I had an idea to try to solve the small batch problem in BatchNorm by buffering up enough of mini-batches and then calculating the stats and apply them, every N mini-batches. It didn’t work too well and requires a small lr and will require more GPU RAM to buffer up inputs, which would be a problem since usually users use a small bs when they are short on GPU RAM in first place. But I thought I’d share, in case someone has some creative ideas to improve upon my attempts:
# Based on BatchNorm implementation from 07_batchnorm.ipynb
# This version buffers up until enough mini-batches are gathered to get a good variance measurement.
# with high learning rate this doesn't work, since delaying normalization even by 2 passes often leads to explosion or vanishing of data.
class AccBatchNorm(nn.Module):
def __init__(self, nf, mom=0.1, eps=1e-5):
super().__init__()
self.mom,self.eps = mom,eps
self.mults = nn.Parameter(torch.ones (nf,1,1))
self.adds = nn.Parameter(torch.zeros(nf,1,1))
self.register_buffer('vars', torch.ones(1,nf,1,1))
self.register_buffer('means', torch.zeros(1,nf,1,1))
self.x = None
self.bs_acc = 0
self.bs_goal = 0
def forward(self, x):
if self.training:
with torch.no_grad(): m,v,ok = self.update_stats(x)

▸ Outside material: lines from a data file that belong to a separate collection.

Relaxed surfaces of CN (R-3m)

Miller indices refer to the conventional cell with roughly a = 7.1 Å, c = 9.4 Å. A slab's termination, or an adsorbate's site, needn't be the most stable one. Unless it was free, the lattice is the bulk crystal's, which may come from another functional.

A (0001) slab (18 C and 18 N atoms), relaxed in r2SCAN+rVV10:
36
Lattice="7.0597 0 0 -3.5299 6.1139 0 0 0 19.1385" pbc="T T F"
C 3.53 0.746 6.487
N 2.346 1.354 6.485
N 4.714 1.354 6.485
N 0 2.709 6.522
C 2.411 2.684 6.487
C 4.648 2.684 6.487
C -1.116 3.431 6.522
C 1.116 3.431 6.522
N 3.53 3.405 6.485
N -1.184 4.759 6.522
N 1.184 4.759 6.522
C 0 5.365 6.522
C 1.118 0.645 9.534
C 5.942 0.645 9.534
N 0 1.367 9.533
C 3.53 4.823 9.534
N -2.346 5.43 9.533
N 2.346 5.43 9.533
N 3.53 0.671 9.605
C 2.412 1.393 9.604
C 4.648 1.393 9.604
N 2.346 2.721 9.605
N 4.714 2.721 9.605
C 3.53 3.329 9.604
C 0 2.787 12.617
N -1.184 3.392 12.617
N 1.184 3.392 12.617
C -1.116 4.72 12.617
C 1.116 4.72 12.617
N 0 5.443 12.617
N 1.184 0.684 12.653
N 5.876 0.684 12.653
C 0 1.291 12.652
N 3.53 4.747 12.653
C -2.411 5.468 12.652
C 2.411 5.468 12.652

A (0001) slab with CO added as an adsorbate (19 C, 18 N and 1 O atoms), relaxed in r2SCAN+rVV10 with the first 24 atoms held:
38
Lattice="7.0597 0 0 -3.5299 6.1139 0 0 0 19.1385" pbc="T T F"
C 3.53 0.746 5.237
N 2.346 1.354 5.235
N 4.714 1.354 5.235
C 2.411 2.684 5.237
C 4.648 2.684 5.237
N 3.53 3.405 5.235
N 0 2.709 5.272
C -1.116 3.431 5.272
C 1.116 3.431 5.272
N -1.184 4.759 5.272
N 1.184 4.759 5.272
C 0 5.365 5.272
C 1.118 0.645 8.284
C 5.942 0.645 8.284
N 0 1.367 8.283
C 3.53 4.823 8.284
N -2.346 5.43 8.283
N 2.346 5.43 8.283
N 3.53 0.671 8.355
C 2.412 1.393 8.354
C 4.648 1.393 8.354
N 2.346 2.721 8.355
N 4.714 2.721 8.355
C 3.53 3.329 8.354
N 5.128 1.528 11.213
C -0.872 3.676 11.232
N -1.934 4.385 11.181
C -0.873 2.24 11.259
N 3.006 0.154 11.412
C 5.324 0.18 11.369
C 0.574 0.378 11.432
N 0.437 4.103 11.434
C 0.577 5.533 11.416
C -1.729 5.728 11.351
N 3.012 5.76 11.407
N 0.439 1.816 11.472
C 1.291 2.962 11.692
O 2.412 2.971 12.086

A (0001) slab with CO added as an adsorbate (19 C, 18 N and 1 O atoms), relaxed in r2SCAN+rVV10 with the first 24 atoms held:
38
Lattice="7.0597 0 0 -3.5299 6.1139 0 0 0 19.1385" pbc="T T F"
C 3.53 0.746 5.237
N 2.346 1.354 5.235
N 4.714 1.354 5.235
C 2.411 2.684 5.237
C 4.648 2.684 5.237
N 3.53 3.405 5.235
N 0 2.709 5.272
C -1.116 3.431 5.272
C 1.116 3.431 5.272
N -1.184 4.759 5.272
N 1.184 4.759 5.272
C 0 5.365 5.272
C 1.118 0.645 8.284
C 5.942 0.645 8.284
N 0 1.367 8.283
C 3.53 4.823 8.284
N -2.346 5.43 8.283
N 2.346 5.43 8.283
N 3.53 0.671 8.355
C 2.412 1.393 8.354
C 4.648 1.393 8.354
N 2.346 2.721 8.355
N 4.714 2.721 8.355
C 3.53 3.329 8.354
C -0.968 5.198 11.346
C 1.265 5.199 11.343
N 3.678 5.229 11.335
N 0.148 5.92 11.308
N 1.333 1.163 11.417
N 6.025 1.164 11.416
C 0.149 1.772 11.414
C 0.149 3.267 11.382
N -1.036 3.871 11.387
N 1.333 3.872 11.372
C -2.263 5.948 11.376
C 2.56 5.949 11.376
C 3.801 1.833 13.648
O 3.61 2.941 13.565

A (0001) slab (18 C and 18 N atoms), relaxed in r2SCAN+rVV10 with the first 24 atoms held:
36
Lattice="7.0597 0 0 -3.5299 6.1139 0 0 0 19.1385" pbc="T T F"
C 3.53 0.746 5.237
N 2.346 1.354 5.235
N 4.714 1.354 5.235
C 2.411 2.684 5.237
C 4.648 2.684 5.237
N 3.53 3.405 5.235
N 0 2.709 5.272
C -1.116 3.431 5.272
C 1.116 3.431 5.272
N -1.184 4.759 5.272
N 1.184 4.759 5.272
C 0 5.365 5.272
C 1.118 0.645 8.284
C 5.942 0.645 8.284
N 0 1.367 8.283
C 3.53 4.823 8.284
N -2.346 5.43 8.283
N 2.346 5.43 8.283
N 3.53 0.671 8.355
C 2.412 1.393 8.354
C 4.648 1.393 8.354
N 2.346 2.721 8.355
N 4.714 2.721 8.355
C 3.53 3.329 8.354
C -0.357 3.241 11.335
N -1.541 3.846 11.344
N 0.827 3.847 11.336
C 0.759 5.173 11.346
N 0.826 1.139 11.388
N 5.519 1.138 11.354
C -0.357 1.746 11.364
C -1.473 5.174 11.359
N 3.172 5.202 11.39
C -2.77 5.923 11.392
N -0.357 5.897 11.361
C 2.054 5.922 11.372

A (0001) slab (18 C and 18 N atoms), relaxed in HSE06+D4 with the first 24 atoms held:
36
Lattice="7.0597 0 0 -3.5299 6.1139 0 0 0 19.1385" pbc="T T F"
C 3.53 0.746 5.237
N 2.346 1.354 5.235
N 4.714 1.354 5.235
C 2.411 2.684 5.237
C 4.648 2.684 5.237
N 3.53 3.405 5.235
N 0 2.709 5.272
C -1.116 3.431 5.272
C 1.116 3.431 5.272
N -1.184 4.759 5.272
N 1.184 4.759 5.272
C 0 5.365 5.272
C 1.118 0.645 8.284
C 5.942 0.645 8.284
N 0 1.367 8.283
C 3.53 4.823 8.284
N -2.346 5.43 8.283
N 2.346 5.43 8.283
N 3.53 0.671 8.355
C 2.412 1.393 8.354
C 4.648 1.393 8.354
N 2.346 2.721 8.355
N 4.714 2.721 8.355
C 3.53 3.329 8.354
N -1.177 3.396 11.45
N 1.177 3.396 11.45
N 0 5.435 11.45
N 1.177 0.679 11.476
N 5.883 0.679 11.476
C 0 1.289 11.476
C 0 2.79 11.451
C -1.114 4.719 11.451
C 1.114 4.719 11.451
N 3.53 4.755 11.476
C -2.414 5.47 11.476
C 2.414 5.47 11.476

A (0001) slab with CO added as an adsorbate (19 C, 18 N and 1 O atoms), relaxed in HSE06+D4 with the first 24 atoms held:
38
Lattice="7.0597 0 0 -3.5299 6.1139 0 0 0 19.1385" pbc="T T F"
C 3.53 0.746 5.237
N 2.346 1.354 5.235
N 4.714 1.354 5.235
C 2.411 2.684 5.237
C 4.648 2.684 5.237
N 3.53 3.405 5.235
N 0 2.709 5.272
C -1.116 3.431 5.272
C 1.116 3.431 5.272
N -1.184 4.759 5.272
N 1.184 4.759 5.272
C 0 5.365 5.272
C 1.118 0.645 8.284
C 5.942 0.645 8.284
N 0 1.367 8.283
C 3.53 4.823 8.284
N -2.346 5.43 8.283
N 2.346 5.43 8.283
N 3.53 0.671 8.355
C 2.412 1.393 8.354
C 4.648 1.393 8.354
N 2.346 2.721 8.355
N 4.714 2.721 8.355
C 3.53 3.329 8.354
N -2.024 4.293 11.218
N 5.045 1.417 11.288
C -0.971 2.137 11.32
C -0.965 3.575 11.28
C 5.225 0.067 11.412
C 0.502 5.419 11.448
C -1.799 5.617 11.385
N 2.943 5.67 11.428
N 2.908 0.046 11.471
C 0.474 0.28 11.468
N 0.352 1.718 11.516
N 0.33 4.003 11.454
C 1.189 2.844 11.713
O 2.309 2.886 12.084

if not ok: return x*self.mults + self.adds
else: m,v = self.means,self.vars
x = (x-m) / (v+self.eps).sqrt()
return x*self.mults + self.adds
def update_stats(self, x):
bs,nc,*_ = x.shape
if not self.bs_goal:
proportion = 4 # max 4 forward runs w/o updates (except bs=1, 8 runs)
bs_min,bs_max = 8,256
bs_goal = bs*4
if bs_goal > bs_max: bs_goal = bs_max
if bs_goal < bs_min: bs_goal = bs_min
print(f"got bs={bs}, use bs_goal={bs_goal}")
self.bs_goal = bs_goal
if bs < self.bs_goal:
if self.x is None: self.x = x
else: self.x = torch.cat([self.x, x])
self.bs_acc += bs
if self.bs_acc < self.bs_goal: return None, None, False
m = self.x.mean((0,2,3), keepdim=True)
v = self.x.var ((0,2,3), keepdim=True)
# reset buffers
self.bs_acc = 0
self.x = None
else:
m = x.mean((0,2,3), keepdim=True)
v = x.var ((0,2,3), keepdim=True)
self.means.lerp_(m, self.mom)
self.vars.lerp_ (v, self.mom)
return m, v, True
I tried a bunch of different workarounds so if you are inspired to make suggestions please consider to try them in action first Just put it in the 07th nb and run it, substituting BatchNorm
with AccBatchNorm
inside conv_rbn
.
And if you don’t want to read through it, the TLDR version is:
def update_stats(self, x):
if not enough buffer up:
if self.x is None: self.x = x
else: self.x = torch.cat([self.x, x])
return early
else:
as in BN-original
Another idea I had is to calculate variance and buffer mini-batches up until it’s good enough (according to some threshold), but I think it’d have the same problem as this version, since while data is getting buffered up and BN is being delayed meanwhile gradients tend to blow up or disappear within a few mini-batches of non-action. So a very low lr is required.